EXERCISE SET
a - List the four arguments that the removed code in the code review message passes to "ShuffleStorageUtils.getStorageIndex", in the order they appear.
b - Does each of these statements agree with the code review message? Answer yes or no for each and quote the words that decide it.
(i) The reviewer describes the point about "new StorageReadMetrics" as part of this PR.
(ii) The reviewer thinks that creating "new StorageReadMetrics" on every local shuffle read may add to gc pressure.
(iii) The added code calls "updateReadMetrics" only if the storage is not null.
c - Use the code review message to answer these short questions.
(i) What date and time does the line starting with "GitBox" give?
(ii) What does the reviewer ask to have created to address the problem?
(iii) Which class does "LocalStorageManager" extend?

READING TEXT
--- START ---

[GitHub] [incubator-uniffle] advancedxy commented on a diff in pull request #424: [Improvement] Avoid selecting storage which has reached the high watermark

GitBox Thu, 15 Dec 2022 04:12:32 -0800


advancedxy commented on code in PR #424:
URL: https://github.com/apache/incubator-uniffle/pull/424#discussion_r1049510529



##########
server/src/main/java/org/apache/uniffle/server/ShuffleServerGrpcService.java:
##########
@@ -571,10 +574,11 @@ public void 
getLocalShuffleIndex(GetLocalShuffleIndexRequest request,
     String requestInfo = "appId[" + appId + "], shuffleId[" + shuffleId + "], 
partitionId["
         + partitionId + "]";
 
-    shuffleServer.getStorageManager()
-        .selectStorage(new ShuffleDataReadEvent(appId, shuffleId, partitionId))
-        .updateReadMetrics(new StorageReadMetrics(appId, shuffleId));
-
+    Storage storage = shuffleServer.getStorageManager()
+        .selectStorage(new ShuffleDataReadEvent(appId, shuffleId, 
partitionId));
+    if (storage != null) {
+      storage.updateReadMetrics(new StorageReadMetrics(appId, shuffleId));

Review Comment:
   Not related to this PR. But it occurred to me that it's not necessary to 
create `new StorageReadMetrics` every local shuffle read. It may put a bit more 
gc pressure here.
   
   Could you create a new issue to address this problem?



##########
server/src/main/java/org/apache/uniffle/server/storage/LocalStorageManager.java:
##########
@@ -139,32 +140,60 @@ public class LocalStorageManager extends 
SingleStorageManager {
 
   @Override
   public Storage selectStorage(ShuffleDataFlushEvent event) {
-    LocalStorage storage = 
localStorages.get(ShuffleStorageUtils.getStorageIndex(
-        localStorages.size(),
-        event.getAppId(),
-        event.getShuffleId(),
-        event.getStartPartition()));
-    if (storage.containsWriteHandler(event.getAppId(), event.getShuffleId(), 
event.getStartPartition())
-        && storage.isCorrupted()) {
-      LOG.error("storage " + storage.getBasePath() + " is corrupted");
-    }
-    if (storage.isCorrupted()) {
-      storage = getRepairedStorage(event.getAppId(), event.getShuffleId(), 
event.getStartPartition());
+    String appId = event.getAppId();
+    int shuffleId = event.getShuffleId();
+    int partitionId = event.getStartPartition();
+
+    try {
+      LocalStorage storage = 
partitionsOfStorage.get(appId).get(shuffleId).get(partitionId);
+      if (storage.isCorrupted()) {
+        if (storage.containsWriteHandler(appId, shuffleId, partitionId)) {
+          throw new RuntimeException("LocalStorage: " + storage.getBasePath() 
+ " is corrupted.");
+        } else {
+          // clear the last selection due to non written.

--- END ---

SOURCE DATA

--- START ---

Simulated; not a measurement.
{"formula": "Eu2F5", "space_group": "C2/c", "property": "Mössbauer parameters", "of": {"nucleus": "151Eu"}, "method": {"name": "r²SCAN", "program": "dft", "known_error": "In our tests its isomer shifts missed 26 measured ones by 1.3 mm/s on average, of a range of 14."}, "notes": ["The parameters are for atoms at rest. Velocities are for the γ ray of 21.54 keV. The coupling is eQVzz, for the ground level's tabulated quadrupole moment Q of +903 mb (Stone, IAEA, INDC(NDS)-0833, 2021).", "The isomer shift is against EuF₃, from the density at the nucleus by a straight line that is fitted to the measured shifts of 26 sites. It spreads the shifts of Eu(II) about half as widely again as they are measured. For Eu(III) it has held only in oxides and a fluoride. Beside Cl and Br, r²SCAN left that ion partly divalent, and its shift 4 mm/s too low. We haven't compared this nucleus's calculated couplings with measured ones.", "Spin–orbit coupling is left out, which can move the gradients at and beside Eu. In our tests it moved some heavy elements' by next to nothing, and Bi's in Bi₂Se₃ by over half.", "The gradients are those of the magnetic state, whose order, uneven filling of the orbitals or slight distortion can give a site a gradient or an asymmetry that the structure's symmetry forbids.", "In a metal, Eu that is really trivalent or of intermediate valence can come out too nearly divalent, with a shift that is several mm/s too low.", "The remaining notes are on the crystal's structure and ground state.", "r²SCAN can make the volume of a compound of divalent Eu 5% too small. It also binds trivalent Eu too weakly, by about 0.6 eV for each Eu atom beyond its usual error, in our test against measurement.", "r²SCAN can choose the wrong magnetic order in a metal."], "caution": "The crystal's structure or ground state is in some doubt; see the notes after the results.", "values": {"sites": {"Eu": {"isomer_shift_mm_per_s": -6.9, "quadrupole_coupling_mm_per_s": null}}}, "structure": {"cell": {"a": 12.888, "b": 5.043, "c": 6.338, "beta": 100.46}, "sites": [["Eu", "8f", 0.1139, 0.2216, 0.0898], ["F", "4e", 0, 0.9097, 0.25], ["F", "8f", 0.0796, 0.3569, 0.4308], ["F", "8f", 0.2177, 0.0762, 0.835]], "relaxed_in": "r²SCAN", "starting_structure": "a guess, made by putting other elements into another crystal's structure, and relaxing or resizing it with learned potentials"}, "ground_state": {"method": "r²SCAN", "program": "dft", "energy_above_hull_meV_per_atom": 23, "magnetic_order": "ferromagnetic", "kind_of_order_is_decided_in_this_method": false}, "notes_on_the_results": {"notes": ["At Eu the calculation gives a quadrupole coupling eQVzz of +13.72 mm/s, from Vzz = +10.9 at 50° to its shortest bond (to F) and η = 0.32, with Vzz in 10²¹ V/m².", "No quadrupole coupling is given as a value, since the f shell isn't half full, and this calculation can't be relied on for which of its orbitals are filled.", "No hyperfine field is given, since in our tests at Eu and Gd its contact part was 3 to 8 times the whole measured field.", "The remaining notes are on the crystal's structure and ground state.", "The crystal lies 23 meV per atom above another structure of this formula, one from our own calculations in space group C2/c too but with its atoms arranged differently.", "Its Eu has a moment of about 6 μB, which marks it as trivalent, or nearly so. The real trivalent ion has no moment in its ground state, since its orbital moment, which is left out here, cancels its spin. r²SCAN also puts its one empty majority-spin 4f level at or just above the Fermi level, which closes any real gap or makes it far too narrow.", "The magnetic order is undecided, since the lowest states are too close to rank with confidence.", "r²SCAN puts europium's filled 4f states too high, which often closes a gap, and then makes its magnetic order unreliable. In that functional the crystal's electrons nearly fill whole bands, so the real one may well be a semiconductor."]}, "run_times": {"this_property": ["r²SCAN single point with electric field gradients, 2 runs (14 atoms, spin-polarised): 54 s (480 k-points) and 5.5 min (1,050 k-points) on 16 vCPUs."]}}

--- END ---

TASK-BY-TASK ANSWERS
a -
- localStorages.size()
- event.getAppId()
- event.getShuffleId()
- event.getStartPartition()

b -
(i) No: "Not related to this PR."
(ii) Yes: "It may put a bit more gc pressure here."
(iii) Yes: "if (storage != null) {"

c -
(i) Thu, 15 Dec 2022 04:12:32 -0800
(ii) A new issue
(iii) SingleStorageManager